We run counterfactual growth-accounting experiments for 13 sub-Saharan African countries, both for the three years 2005-7 and for the longer period 2003-9. Our estimates of Chinese FDI’s contribution to the GDP growth vary by nation and by year. There are years where GDP growth was elevated by one half of a percentage point (most notably Zambia from 2006-8 with 0.44-0.67% per annum, Niger in 2007 at 0.38%, and the DRC in 2009 at 0.65%). Although for some countries and years, the effects were smaller or even negligible, some countries saw total GDP growth over the total period (i.e. the growth in GDP from 2002-9) increase by 0.5 percentage points or more due to inward Chinese FDI alone.
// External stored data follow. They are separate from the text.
First-principles data

r²SCAN+rVV10 run on Bi2S2Te(11-20) slab in #160 finished: surface energy = 0.55 J/m^2
r2SCAN run on α'-Sr2SiO4 in Pnma, (010) surface finished: surface energy = 0.93 J/m^2
r²SCAN+rVV10 run on ordered In0.5Ga0.5Te(10-11) slab in #160 (remark: may be polar) finished: surface energy = 0.29 J/m^2
r2SCAN run on GePt3Sn5(105) slab in #119 finished: surface energy = 0.68 J/m^2
r2SCAN run on Au2Si2Sm(112) slab in #139 finished: surface energy = 1.10 J/m^2
r2SCAN run on PbPt8(100) slab in #139 finished: surface energy = 1.45 J/m^2
r2SCAN run on B8Hf3Mg(30-31) slab in #191 finished: surface energy = 3.07 J/m^2
r²SCAN+U run on Ca4Fe14O25(0001) slab in #150 (remark: may be polar) finished: surface energy = 1.32 J/m^2
r2SCAN run on InOs3Sc4(310) slab in #123 finished: surface energy = 1.88 J/m^2
r2SCAN run on AsLa3S3(02-21) slab in #161 (remark: may be polar) finished: surface energy = 0.81 J/m^2
r²SCAN+rVV10 run on BiLuNa2Te4(0001) slab in #166 finished: surface energy = 0.47 J/m^2
r2SCAN run on TiGeF6 in P1, (100) surface (remark: perhaps lowered by a distortion) finished: surface energy = 0.30 J/m^2
r²SCAN+rVV10 run on B2O6S(010) slab in #14 finished: surface energy = 0.32 J/m^2
r2SCAN run on BaSrPd4Si4 in P4/mmm, (001) surface finished: surface energy = 0.84 J/m^2
r2SCAN run on Bi6O12Ru(20-1) slab in #2 finished: surface energy = 0.45 J/m^2
r2SCAN run on Ti2CoAl3 in P4/mmm, (001) surface finished: surface energy = 2.20 J/m^2
r²SCAN+rVV10 run on niobium oxytriiodide(40-1) slab in #5 finished: surface energy = 0.16 J/m^2
r2SCAN run on Ag32AuF40Li7(100) slab in #75 finished: surface energy = 0.43 J/m^2
r2SCAN run on Hf7N10Sc(221) slab in #1 finished: surface energy = 1.38 J/m^2
r2SCAN run on Hf4LiO39ScZr15(010) slab in #1 (remark: may be polar) finished: surface energy = 1.34 J/m^2
r2SCAN run on AlNY2(110) slab in #63 finished: surface energy = 1.27 J/m^2
r2SCAN run on Ac3S4(100) slab in #220 finished: surface energy = 0.68 J/m^2
r²SCAN+U run on scheelite-type yttrium orthovanadate(112) slab in #88 finished: surface energy = 1.03 J/m^2
r²SCAN+rVV10 run on Hg5In2S8(100) slab in #119 finished: surface energy = 0.45 J/m^2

Calculations on a neutral H interstitial in ZnSn2 [Fm-3m] (24-atom cell) with r2SCAN (remark: doubtful) yield a density of states within about 0.4 eV of the Fermi level of 0.364 states/eV per atom.

With r2SCAN, we obtain for a neutral tantalum-site vacancy (V$_{Ta}$) (site 1 of 3) in Ta$_{3}$WMo$_{8}$ [P1, #1] (24-atom cell) a density of states within about 0.4 eV of the Fermi level of 0.633 states/eV per atom.

Calculations on Pd2Pt7AuAg [Cm] with LDA yield a density of states within about 0.4 eV of the Fermi level of 1.322 states/eV per atom.

With PBEsol+D3(BJ), we obtain for tin substituting for germanium (Sn$_{Ge}$) in CuGePS [R3m, #160] (1 in 13) a density of states within about 0.4 eV of the Fermi level of 0.121 states/eV per atom.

Calculated properties

V_O near the a-SiO2/a-InGaZnO4 interface, 5.9 Å into the amorphous SiO2 from interface 2, total charge 0, reaction: Si-Si + H2 → Si-H + H-Si / HISS (remark: one path at one site in one model; may include a change elsewhere in the stack; not checked against measurements) / initial-state energy relative to the isolated neutral site and gas-phase H2 0.02 eV / saddle-point energy relative to the neutral site and H2 at infinite separation 2.69 eV / formation energy of the final state from the neutral site and gas-phase H2 0.42 eV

Simulation summary

We ran r2SCAN on W2CoIn (I4/mmm) and found that its largest atomic moment is 1.30 μB, its magnetisation is 0.00 T, its size of the spin polarisation at Fermi level is 0.00 % and its lead of parallel spins over the best other order is -15.7 meV per magnetic atom.

When TlCd2O2(BO3) (C2/m, No. 12) is calculated with HSE06, the computed band gap is 1.5 eV.

We ran r2SCAN on RhCuAl2 (Fm-3m) and found that its net moment is 0.0 μB per atom.

We ran r2SCAN on Co3GeSi2(100) surface (P21, No. 4) (remark: on (100), next to Co) and found that its barrier to splitting gaseous H2O in r2SCAN is 0.70 eV, its barrier to splitting adsorbed H2O in r2SCAN is 1.30 eV and its transition-state energy for splitting H2O in r2SCAN is 0.7 eV.

We ran PBEsol on MgZn2Te3O12 (P4/m, No. 83) and found that its net moment is 0.0 μB per atom.

When RbAcSiO4(210) surface (Pnma, No. 62) is calculated with r2SCAN (remark: on (210), next to Ac, O and Rb), the energy of H2's fragments side by side in r2SCAN is 0.14 eV.

When PdIn (P6/mmm, No. 191) is calculated with r2SCAN, the shear modulus is 45 GPa and the Young's modulus is 120 GPa.

We ran r2SCAN on Nd2Ru5B4(130) surface (Fmmm, No. 69) and found that its work function is 3.8 eV.

When Al8SnO14(100) surface (C2/m, No. 12) is calculated with the study of adsorption in HSE06+D4 (starting from r2SCAN's structures), the adsorption energy of H2O by HSE06+D4 is -0.82 eV, the adsorption energy of NH3 by HSE06+D4 is -1.12 eV and the adsorption energy of H2O less that of NH3 by HSE06+D4 is 0.29 eV.

When the (110) surface plane of lead-tin yellow type I (Pb2SnO4) (P42/mbc, No. 135) is calculated with r2SCAN, the ionization potential is 5.0 eV.

We ran r2SCAN+rVV10 on ZrOSe (P4/nmm, No. 129) and found that its computed band gap is 1.5 eV.

When ordered Ba0.5Sr0.5TiO3(11-20) surface (R3m, No. 160) is calculated with r2SCAN (remark: may be polar), the surface energy is 3.6 J/m².

We ran rev-vdW-DF2 on Pt4Br7F9 (P2, No. 3) and found that its net moment is 0.0 μB per atom.

We ran r2SCAN on Tl2Ce2O7 (Fd-3m, No. 227) and found that its energy of formation is -2.0 eV per atom.

When Te3SO12 (P-1, No. 2) is calculated with HSE06, the computed band gap is 2.0 eV.

When Hg2Ta2O7 (Fd-3m, No. 227) is calculated with HSE06, the computed least direct gap is 2.68 eV and the computed band gap with spin-orbit coupling is 1.99 eV. Experiment gives Hg2Ta2O7 (Fd-3m) a band gap of 1.8 eV.

When Cs3TiS3 (C2/m, No. 12) is calculated with the study of doping limits (r2SCAN, against HSE06's band edges), the n-type doping limit below the conduction-band bottom is 0.08 eV and the p-type doping limit above the valence-band top is -1.12 eV.

We ran r2SCAN+rVV10 on Li2MgSnSe4 (Aem2, No. 39) and found that its computed band gap is 2.1 eV. When Li2MgSnSe4 (orthorhombic diamond-like, Pmn21) is measured, the band gap is 2.62 eV (powder, 300 K, UV-vis-NIR diffuse reflectance).

We ran HSE06 on Ag2GeS3 (Cc) and found that its net moment is 0.0 μB per atom.

We ran r2SCAN+rVV10 on Sn2TeI2 (R-3m) and found that its barrier to sliding is 1.24 meV/Å² and its barrier to sliding, at the harder gap if there are two is 1.24 meV/Å².

When CsGaSb4Si2Se12 (P-42c, No. 112) (metal: Al, role: anode) is calculated with r2SCAN+rVV10, the mean voltage with Al down to 0.05 V is 0.40 V, the capacity for Al down to 0.05 V is 538 mAh/g and the change of volume with Al down to 0.05 V is 40 %.

When NaAgSc2O4 (P-3m1, No. 164) is calculated with r2SCAN+rVV10, the density is 4.71 g/cm³ and the cohesive energy is 5.86 eV/atom.

We ran an optimally tuned hybrid (PBE-based, with a spin-orbit correction) on RbGaO2 (I-42d, No. 122) and found that its computed excess of the least direct gap over the band gap, by the optimally tuned hybrid is 0.04 eV.

We ran HSE06 on RhVO4 (Cmcm, No. 63) and found that its energy of formation is -1.8 eV per atom.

The contribution of Chinese FDI to sub-Saharan African growth also expanded from having significant growth effects in a relatively small group of core countries (Nigeria, Niger, Sudan, Zambia and, to a lesser extent, the DRC) in the years preceding the world financial crisis (2005-7) to also producing noticeable, even if smaller, growth effects in a wider range of sub-Saharan African countries during the years of the crisis (2008-9). These results suggest that a significant, even if in some cases small, amount of the elevated growth in sub-Saharan Africa in recent years can be attributed to Chinese inward investment.

Caveats

Several caveats apply to both the data and the use of growth-accounting techniques for this purpose. One is that exploration expenses in natural resources are largely expensed, which tends to understate the investment estimates used to construct capital stock data in some key countries. Another is that factor-share data in African national accounts are typically based on wages paid, and so returns to smallholders fully show as capital in use. This use of share data biases the contribution of investment to growth rates upward. Finally, ideally a clear separation is needed between greenfield Chinese investment and purchase of existing assets when using Chinese FDI data for our purposes, and we make some modifications to FDI data for this. Despite these caveats, our results are suggestive of a significant, even if in some cases small, contribution of Chinese FDI to elevated African growth, a feature which is likely even more pronounced post-crisis since Chinese FDI into Africa has increased further.

References

Solow, Robert M. (1957) “Technical Change and the Aggregate Production Function.” The Review for Economics and Statistics 39, No.3, 312-320.
Denison, Edward (1962). The Sources of Economic Growth in the United States and the Alternatives Before Us. New York, NY: Committee for Economic Development.
Weisbrod, Aaron & John Whalley (2011). "The Contribution of Chinese FDI to Africa’s Pre Crisis Growth Surge," NBER Working Paper 17544.


1 Although data for Chinese inward outward FDI is available for 2010, country-level data for our recipient countries only go up to 2009 so it is currently not possible for our experiments to include 2010.